[The task]:
Answer these questions using the page excerpt about Soupa Avgolemono.
1. Who introduced the writer and family to Greek food?
2. How does the page excerpt describe dolmades?
3. Under what name does the recipe appear earlier in the blog?

[Page excerpt]:
Greek lamb meatballs in egg/lemon sauce  "Greek Cooking for the Gods"

Soupa Avgolemono is the latest discovery of my new New England born daughter-in-law, a serious baker and adventurous cook. With New York winter's bitter cold and snow, a repertoire of quick, delicious hot soups is truly life enhancing. 

This one was a favourite of my Queens' childhood, thanks to my mother's close friend Toni (for Antonia), an extraordinary home cook who introduced us to the delights of Greek food. So many amazing  things I tasted first at Toni's table (she taught me how to make dolmades, the little finger shaped bites of rice wrapped in vine leaves, then simmered in broth) and her baklava is still famous among her friends and extended family.

Basically chicken soup with rice, enriched and thickened with a blend of lemon juice and egg whipped to an airy foam, Soupa Avgolemono is pure heaven, whether served hot or (in summer) at room temperature. Its perfection depends very much on a last minute finish, however, the lemon juice and eggs beaten into into the hot soup just before it goes on the table. (Find the recipe earlier in  this blog under Chicken and Egg Soup).

[Exercise data]:

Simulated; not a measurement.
{"formula": "Fe2O(SO4)2·7H2O", "space_group": "P-1", "property": "band gap", "method": {"name": "HSE06, without phonons or spin–orbit coupling", "program": "dft", "known_error": "In our tests on 44 magnetic insulators of 3d metals, HSE06 missed the measured gap, mostly an edge of absorption, by 0.7 eV on average, and was usually too wide."}, "notes": ["The least direct gap is taken within one spin.", "Excitations within a partly filled d shell can absorb light far below this gap.", "Coordinates of k are in the reciprocal axes of the conventional cell.", "The remaining notes are on the crystal's structure and ground state.", "r²SCAN+U+rVV10 can choose the wrong magnetic order, or give one to a crystal that really has none."], "structure": {"cell": {"a": 6.587, "b": 8.68, "c": 11.479, "alpha": 98.79, "beta": 95.7, "gamma": 90.14}, "sites": [["Fe", "2i", 0.1454, 0.4086, 0.4352], ["Fe", "2i", 0.2278, 0.4302, 0.7395], ["H", "2i", 0.0294, 0.8094, 0.467], ["H", "2i", 0.0558, 0.86, 0.6054], ["H", "2i", 0.0659, 0.7534, 0.2169], ["H", "2i", 0.1113, 0.1336, 0.7354], ["H", "2i", 0.1684, 0.9055, 0.7967], ["H", "2i", 0.1947, 0.7937, 0.0529], ["H", "2i", 0.3114, 0.8761, 0.174], ["H", "2i", 0.3436, 0.9521, 0.7236], ["H", "2i", 0.311, 0.1209, 0.2807], ["H", "2i", 0.34, 0.3765, 0.9594], ["H", "2i", 0.3807, 0.9903, 0.3548], ["H", "2i", 0.4523, 0.6506, 0.6811], ["H", "2i", 0.5301, 0.3331, 0.8838], ["H", "2i", 0.4709, 0.361, 0.1847], ["S", "2i", 0.0752, 0.3153, 0.1448], ["S", "2i", 0.4399, 0.715, 0.4326], ["O", "2i", 0.0383, 0.1935, 0.4618], ["O", "2i", 0.0299, 0.5323, 0.8473], ["O", "2i", 0.0468, 0.2368, 0.7312], ["O", "2i", 0.0633, 0.812, 0.912], ["O", "2i", 0.1166, 0.4937, 0.597], ["O", "2i", 0.1438, 0.2864, 0.2687], ["O", "2i", 0.1948, 0.9547, 0.7284], ["O", "2i", 0.2589, 0.3242, 0.0838], ["O", "2i", 0.2598, 0.7747, 0.1298], ["O", "2i", 0.2865, 0.5907, 0.3828], ["O", "2i", 0.3428, 0.8636, 0.4622], ["O", "2i", 0.4037, 0.395, 0.8891], ["O", "2i", 0.3963, 0.0293, 0.2803], ["O", "2i", 0.4091, 0.6281, 0.7558], ["O", "2i", 0.4164, 0.2738, 0.6579], ["O", "2i", 0.4428, 0.3306, 0.4597]], "relaxed_in": "r²SCAN+U+rVV10 (U = 2.5 eV on Fe)", "starting_structure": "a measured one from the Crystallography Open Database"}, "values": {"band_gap_eV": 3.9, "gap_type": "indirect, but nearly direct", "valence_top_at": "Γ", "conduction_bottom_at": "zone-boundary point k = (0.5, 0, 0)", "least_direct_gap_eV": 3.92, "least_direct_gap_at": "Γ", "sizes_of_the_largest_moments_within_atomic_spheres_μB": {"Fe": 3.98, "O": 0.13}}, "ground_state": {"method": "r²SCAN+U+rVV10", "program": "dft", "energy_above_hull_meV_per_atom": 0, "band_gap_eV": 2.82, "magnetic_order": "ferrimagnetic"}, "notes_on_the_results": {"notes": ["Both edges belong to the spin of the negative moments.", "The remaining notes are on the crystal's structure and ground state.", "Its volume ends 5% smaller than in the measured structure from which it began. The calculation leaves out thermal and zero-point expansion.", "Its opposed Fe moments are equal, as in an antiferromagnet, and it counts as ferrimagnetic only because no symmetry relates their sites."]}, "run_times": {"this_property": ["HSE06 single point with band energies (68 atoms, 12 k-points, bands at 5 k-points, spin-polarised): 70 s on 32 vCPUs (AMD EPYC)."]}}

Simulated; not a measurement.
{"formula": "CaCd2As2", "space_group": "P-3m1", "property": "band gap", "method": {"name": "HSE06, without phonons or spin–orbit coupling, but for the values that name the coupling", "program": "dft"}, "notes": ["In our tests on 16 gaps under 4 eV, HSE06 with the coupling was 0.2 eV narrower than measured on average, and it can be 1 eV narrower in an ionic crystal."], "values": {"band_gap_eV": 0.96, "gap_type": "direct", "valence_top_at": "Γ", "conduction_bottom_at": "Γ", "least_direct_gap_eV": 0.96, "band_gap_with_spin_orbit_eV": 0.87}, "structure": {"cell": {"a": 4.408, "c": 7.195}, "sites": [["Ca", "1a", 0, 0, 0], ["Cd", "2d", "1/3", "2/3", 0.3662], ["As", "2d", "1/3", "2/3", 0.7625]], "relaxed_in": "r²SCAN", "starting_structure": "a measured one from the Crystallography Open Database"}, "ground_state": {"method": "r²SCAN", "program": "dft", "energy_above_hull_meV_per_atom": 0, "band_gap_eV": 0.77, "magnetic_order": "none"}, "notes_on_the_results": {"notes": ["The gap with spin–orbit coupling is HSE06's, less the 0.09 eV that the coupling takes from the gap in r²SCAN on this structure."], "on_the_method": {"known_error": "In our tests on 27 semiconductors to which it gave under 1 eV, HSE06 missed the measured gap by 0.2 eV on average."}}, "run_times": {"this_property": ["HSE06 single point (5 atoms, 144 k-points): 20 s on 16 vCPUs (AMD EPYC).", "r²SCAN+SOC single point with band energies (5 atoms, 144 k-points, with a search for the band edges): 31 s on 16 vCPUs (Intel Xeon).", "Together these used 14 vCPU-minutes.", "Of these, the runs added for a study of the band edges with spin–orbit coupling used 8.3 vCPU-minutes."]}}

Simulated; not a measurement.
{"formula": "K3YF6", "space_group": "P2_1/c", "property": "the optical frequencies, with the atoms that move in each", "method": {"name": "lattice dynamics at Γ, starting from the crystal as relaxed in BLYP", "program": "our DFT code", "run_in": "BLYP", "as_run": ["Our DFT code calculated the vibrations at Γ by perturbation theory in BLYP, for the relaxed crystal."], "in_general": "The harmonic frequencies at the zone centre of the primitive cell are calculated in the ground state's own method and magnetic order, for a metal or an insulator. They leave out the longitudinal shift, anharmonicity and the rest of the zone, so they can't show that a crystal is stable. Against 15 or more crystals' measurements, r²SCAN's and HSE06's highest frequency was typically 2 or 3% off, more if soft. Our DFT code gives the force constants, or VASP the forces on displaced atoms, from which our own scripts take them. The scripts impose the crystal's symmetry and the acoustic sum rule, and find the modes."}, "notes": ["Our DFT code calculated the vibrations at Γ by perturbation theory in BLYP, for the relaxed crystal."], "structure": {"cell": {"a": 6.453, "b": 6.687, "c": 11.211, "beta": 124.31}, "sites": [["K", "2a", 0, 0, 0], ["K", "4e", 0.2251, 0.0484, 0.7407], ["Y", "2d", 0.5, 0, 0.5], ["F", "4e", 0.1749, 0.1767, 0.4533], ["F", "4e", 0.2534, 0.7337, 0.4227], ["F", "4e", 0.395, 0.0653, 0.2794]], "relaxed_in": "BLYP", "starting_structure": "a calculated one from the Materials Project"}, "values": {"lowest_optical_vibration_at_Γ_in_cm⁻¹": 31, "highest_vibration_at_Γ_without_the_longitudinal_shift_in_cm⁻¹": 436}, "notes_on_the_results": {"notes": ["Optical vibrations at Γ in cm⁻¹, each with the element that has the largest share of its kinetic energy: 31 (63% F), 31 (59% F), 37 (54% F), 54 (82% F), 62 (79% F), 71 (69% K), 78 (40% K), 78 (43% K), 88 (75% K), 89 (68% F), 91 (68% K), 95 (93% K), 96 (84% F), 99 (47% F), 100 (65% F), 103 (89% K), 103 (69% K), 118 (83% K), 120 (76% F), 121 (54% K), 130 (52% F), 132 (79% K), 132 (79% K), 134 (73% K), 139 (50% K), 140 (60% F), 144 (53% F), 148 (53% F), 151 (48% F), 154 (58% K), 159 (52% F), 162 (45% F), 176 (69% F), 184 (95% F), 184 (70% F), 189 (66% F), 202 (99% F), 206 (56% F), 207 (88% F), 210 (100% F), 212 (98% F), 216 (68% F), 217 (58% F), 228 (79% F), 230 (99% F), 334 (100% F), 343 (100% F), 345 (100% F), 346 (74% F), 350 (73% F), 354 (73% F), 368 (72% F), 369 (99% F), 372 (73% F), 386 (68% F), 434 (100% F), 436 (100% F). In a polar crystal these are the transverse frequencies.", "Each element's frequency in cm⁻¹, if one of its atoms moved in every primitive cell, all in step, with the other atoms held, as a root mean square over sites and directions: K 121, Y 222 and F 238. The root mean square of all the frequencies at Γ, with the three acoustic ones as zero, is 208 cm⁻¹."]}, "run_times": {"this_calculation": ["Our DFT code, BLYP DFPT Γ-point phonons with their ground state (20 atoms, 24 k-points): 18 s on 16 vCPUs (AMD EPYC)."]}}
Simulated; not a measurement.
{"formula": "Zr4Ir2N", "space_group": "Fd-3m", "property": "phonon-limited electrical resistivity", "method": {"name": "An attempt at harmonic phonons and their coupling to the electrons by linear response in PBEsol, with spin–orbit coupling", "program": "dft", "known_error": "In our tests on 16 heavy metals it gave 0.6 to 1.3 times the measured resistivities, and typically 0.85 times."}, "notes": ["The second relaxation has no spin–orbit coupling.", "It's in PBEsol since we don't run r²SCAN's linear response with spin–orbit coupling."], "values": {"resistivity_300K_microohm_cm": null}, "structure": {"origin_choice": 2, "cell": {"a": 12.423}, "sites": [["Zr", "16c", 0, 0, 0], ["Zr", "48f", 0.4414, 0.125, 0.125], ["Ir", "32e", 0.2159, 0.2159, 0.2159], ["N", "16d", 0.5, 0.5, 0.5]], "relaxed_in": "r²SCAN", "starting_structure": "a calculated one from the Materials Project"}, "ground_state": {"method": "r²SCAN", "program": "dft", "energy_above_hull_meV_per_atom": 0, "magnetic_order": "none"}, "notes_on_the_results": {"notes": ["No value is given. In PBEsol it has an imaginary harmonic phonon, of 4.8i meV at Γ. The crystal may distort, or be held by its atoms' own motion, or the functional may be wrong. A mode this small can also come from too few k-points. Over the three modes of that frequency, Ir has 57% of the atoms' mean square displacement and Zr 40%. Of the mean square motion between Ir and its nearest neighbours (Zr), 15% is along the bonds and the rest across them. For the linear response, the crystal was first relaxed again in PBEsol, where its volume is 2.5% smaller."]}, "run_times": {"this_property": ["PBEsol single point, 2 runs (28 atoms): 12 s (3×3×3 k-mesh) and 44 s (6×6×6 k-mesh) on 4 vCPUs (Intel Xeon).", "PBEsol relaxation (28 atoms, 5×5×5 k-mesh, 5 steps): 23 s on 16 vCPUs (Intel Xeon).", "PBEsol+SOC DFPT electron–phonon coupling with its ground state, Boltzmann resistivity and Eliashberg equations, stopped early after an imaginary phonon (28 atoms, 108 k-points, 4-point q-mesh): 50 min on 60 vCPUs (Intel Xeon).", "Together these used 50 vCPU-hours."]}}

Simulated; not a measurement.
{"formula": "Bi2MgO6", "space_group": "P4_2/mnm", "property": "phonon-limited carrier mobility", "of": {"carriers": "electrons"}, "method": {"name": "An attempt at the Boltzmann equation with all phonons and electron–phonon matrix elements in PBEsol at the structure given", "program": "ABINIT 10.8.3"}, "notes": ["The remaining notes are on the crystal's structure and ground state.", "The ground state's two gaps alone don't show whether spin–orbit coupling has inverted the bands."], "caution": "Some of these results are doubtful; see the notes after them.", "structure": {"cell": {"a": 4.843, "c": 9.762}, "sites": [["Bi", "4e", 0, 0, 0.333], ["Mg", "2a", 0, 0, 0], ["O", "4f", 0.3035, 0.3035, 0], ["O", "8j", 0.3075, 0.3075, 0.3344]], "relaxed_in": "r²SCAN", "starting_structure": "a calculated one from the Materials Project"}, "values": {"drift_mobility_300K_cm2_per_V_s": null}, "ground_state": {"method": "r²SCAN", "program": "our DFT code", "energy_above_hull_meV_per_atom": 14, "magnetic_order": "none"}, "notes_on_the_results": {"notes": ["No value is given, since we calculate the scattering in PBEsol, in which this crystal's valence and conduction bands overlap or lie under 0.1 eV apart, or else meet once spin–orbit coupling is added.", "The remaining notes are on the crystal's structure and ground state.", "In r²SCAN, a gap as narrow as this crystal's is often half the real one, or less."], "on_the_method": {"known_error": "It leaves out defects, dopants, polarons and two-phonon scattering, and our tests, in which ten mobilities came out 0.7 to 3.2 times those measured, had no run that failed a check, as this one did."}}, "run_times": {"this_property": ["ABINIT, PBEsol search for band valleys with its ground state (18 atoms): 25 min on 32 vCPUs (AMD EPYC)."]}}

[The completed task]:
1. Toni (short for Antonia), a close friend of the writer's mother.
2. Little finger-shaped bites of rice wrapped in vine leaves, then simmered in broth.
3. Chicken and Egg Soup.